DOCUMENT SEGMENT:
A Perlisism for Identifiers: Delay Binding

Inference based on semantic retrieval is more robust than inference based on syntactic parsing.

identifiers should be as dumb as possible – in other words, should include as little metadata as possible about the thing being identified, leaving all information to be retrieved from metadata repositories rather than inferred from the identifier itself. People always want to infer meaning, and will often try to teach machines to do the same. The problem is that apparent meaning in the structure of an identifier is all too often misleading…1

In order to be authoritative, identifiers should be assigned as early as practicable in the creation process, but minting is not binding.

Functions delay binding; data structures induce binding. Moral: Structure data late in the programming process.2

Identifier resolution delays binding; identifier structures induce binding. Moral: Structure identifiers late (or never) in the minting process.

Also, structure identifier resolution (i.e. retrieved-metadata structure) late. Metadata is about claims; there may be many and different claims about the same thing. “Multiple resolution”, i.e. making different metadata sources/profiles/formats accessible depending on what a client is trying to retrieve, is akin to functional polymorphism and hence even later binding.

TASK OBJECTIVE: According to the text on identifiers and delayed binding, when in the creation process should identifiers be assigned so that they are authoritative?

RECORDED DATA:
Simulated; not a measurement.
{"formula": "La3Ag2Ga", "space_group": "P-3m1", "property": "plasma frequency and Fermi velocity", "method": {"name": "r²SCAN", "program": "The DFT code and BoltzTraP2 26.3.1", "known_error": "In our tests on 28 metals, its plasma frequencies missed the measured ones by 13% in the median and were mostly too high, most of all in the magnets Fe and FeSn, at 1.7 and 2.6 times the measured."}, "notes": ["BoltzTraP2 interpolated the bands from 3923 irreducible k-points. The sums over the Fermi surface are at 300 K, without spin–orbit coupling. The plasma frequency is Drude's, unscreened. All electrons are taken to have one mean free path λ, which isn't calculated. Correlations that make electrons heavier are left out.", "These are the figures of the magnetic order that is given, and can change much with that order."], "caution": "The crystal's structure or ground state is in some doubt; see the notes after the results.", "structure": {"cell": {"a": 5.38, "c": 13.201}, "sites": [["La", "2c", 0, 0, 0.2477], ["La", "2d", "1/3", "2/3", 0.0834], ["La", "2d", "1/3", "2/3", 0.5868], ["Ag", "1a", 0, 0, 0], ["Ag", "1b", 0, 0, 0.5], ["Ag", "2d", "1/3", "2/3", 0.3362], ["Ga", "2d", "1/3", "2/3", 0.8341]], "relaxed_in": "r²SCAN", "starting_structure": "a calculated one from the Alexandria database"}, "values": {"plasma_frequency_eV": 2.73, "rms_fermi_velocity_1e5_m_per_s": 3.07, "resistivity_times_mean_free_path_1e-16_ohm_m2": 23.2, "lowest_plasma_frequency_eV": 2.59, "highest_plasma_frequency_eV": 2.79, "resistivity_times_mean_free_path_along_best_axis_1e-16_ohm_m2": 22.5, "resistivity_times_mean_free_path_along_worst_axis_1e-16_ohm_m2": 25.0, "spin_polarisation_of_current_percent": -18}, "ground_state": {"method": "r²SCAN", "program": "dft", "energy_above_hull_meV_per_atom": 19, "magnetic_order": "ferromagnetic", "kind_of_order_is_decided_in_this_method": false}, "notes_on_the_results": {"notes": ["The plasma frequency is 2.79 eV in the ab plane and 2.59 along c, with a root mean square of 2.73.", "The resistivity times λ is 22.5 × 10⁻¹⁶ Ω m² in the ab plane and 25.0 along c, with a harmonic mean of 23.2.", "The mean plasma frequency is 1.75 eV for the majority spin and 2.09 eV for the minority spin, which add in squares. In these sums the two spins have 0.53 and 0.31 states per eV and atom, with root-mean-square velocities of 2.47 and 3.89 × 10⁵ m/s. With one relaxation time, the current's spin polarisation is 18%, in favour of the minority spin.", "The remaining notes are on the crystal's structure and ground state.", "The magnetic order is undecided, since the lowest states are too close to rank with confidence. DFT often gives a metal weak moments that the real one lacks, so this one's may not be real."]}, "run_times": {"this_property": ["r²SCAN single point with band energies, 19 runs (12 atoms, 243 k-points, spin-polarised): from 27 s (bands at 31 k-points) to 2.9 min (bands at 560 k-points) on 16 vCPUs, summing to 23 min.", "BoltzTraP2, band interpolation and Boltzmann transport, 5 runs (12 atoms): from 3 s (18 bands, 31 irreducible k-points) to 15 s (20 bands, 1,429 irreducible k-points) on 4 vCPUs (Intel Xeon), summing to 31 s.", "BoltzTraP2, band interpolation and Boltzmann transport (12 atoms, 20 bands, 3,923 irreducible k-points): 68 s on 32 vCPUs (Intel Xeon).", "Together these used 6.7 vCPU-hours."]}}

---

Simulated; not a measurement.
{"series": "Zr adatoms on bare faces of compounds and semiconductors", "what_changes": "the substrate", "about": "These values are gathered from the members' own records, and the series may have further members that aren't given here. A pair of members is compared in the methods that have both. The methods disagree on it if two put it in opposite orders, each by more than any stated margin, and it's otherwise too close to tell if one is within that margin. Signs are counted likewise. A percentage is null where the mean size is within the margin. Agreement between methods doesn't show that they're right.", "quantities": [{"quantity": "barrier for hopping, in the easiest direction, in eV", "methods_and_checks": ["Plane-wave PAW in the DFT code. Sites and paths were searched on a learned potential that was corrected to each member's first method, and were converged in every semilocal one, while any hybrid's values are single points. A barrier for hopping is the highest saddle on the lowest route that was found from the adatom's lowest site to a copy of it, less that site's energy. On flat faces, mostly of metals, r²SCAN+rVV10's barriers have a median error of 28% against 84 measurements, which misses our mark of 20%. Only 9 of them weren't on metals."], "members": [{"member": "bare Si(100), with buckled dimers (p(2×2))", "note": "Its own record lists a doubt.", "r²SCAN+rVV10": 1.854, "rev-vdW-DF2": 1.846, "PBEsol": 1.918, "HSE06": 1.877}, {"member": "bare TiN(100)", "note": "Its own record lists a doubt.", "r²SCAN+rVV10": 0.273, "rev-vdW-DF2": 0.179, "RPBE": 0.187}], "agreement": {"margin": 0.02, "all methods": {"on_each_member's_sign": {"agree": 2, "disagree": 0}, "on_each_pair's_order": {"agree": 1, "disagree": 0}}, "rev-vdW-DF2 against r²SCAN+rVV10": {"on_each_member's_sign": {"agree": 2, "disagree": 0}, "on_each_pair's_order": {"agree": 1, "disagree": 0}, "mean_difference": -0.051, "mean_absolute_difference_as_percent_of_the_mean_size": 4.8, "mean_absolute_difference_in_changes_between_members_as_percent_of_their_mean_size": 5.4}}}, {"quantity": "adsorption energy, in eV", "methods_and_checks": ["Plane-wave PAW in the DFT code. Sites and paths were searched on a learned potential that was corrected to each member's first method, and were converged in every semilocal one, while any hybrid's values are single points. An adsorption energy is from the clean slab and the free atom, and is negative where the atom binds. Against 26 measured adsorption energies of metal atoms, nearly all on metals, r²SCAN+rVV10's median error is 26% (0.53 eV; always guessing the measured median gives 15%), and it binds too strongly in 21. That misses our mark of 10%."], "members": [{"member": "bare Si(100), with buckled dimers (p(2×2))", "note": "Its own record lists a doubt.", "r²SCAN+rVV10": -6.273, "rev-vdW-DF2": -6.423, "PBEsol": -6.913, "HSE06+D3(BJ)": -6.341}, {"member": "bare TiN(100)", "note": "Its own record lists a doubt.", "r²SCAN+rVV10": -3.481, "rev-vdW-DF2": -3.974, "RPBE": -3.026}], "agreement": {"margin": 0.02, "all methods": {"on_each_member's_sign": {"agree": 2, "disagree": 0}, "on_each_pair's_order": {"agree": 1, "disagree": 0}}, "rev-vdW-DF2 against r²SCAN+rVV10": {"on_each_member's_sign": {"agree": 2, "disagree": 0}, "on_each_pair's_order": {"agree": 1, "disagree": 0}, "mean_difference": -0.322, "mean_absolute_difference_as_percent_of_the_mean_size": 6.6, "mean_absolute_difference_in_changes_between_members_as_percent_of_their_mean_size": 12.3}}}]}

YOUR RESPONSE: As early as practicable.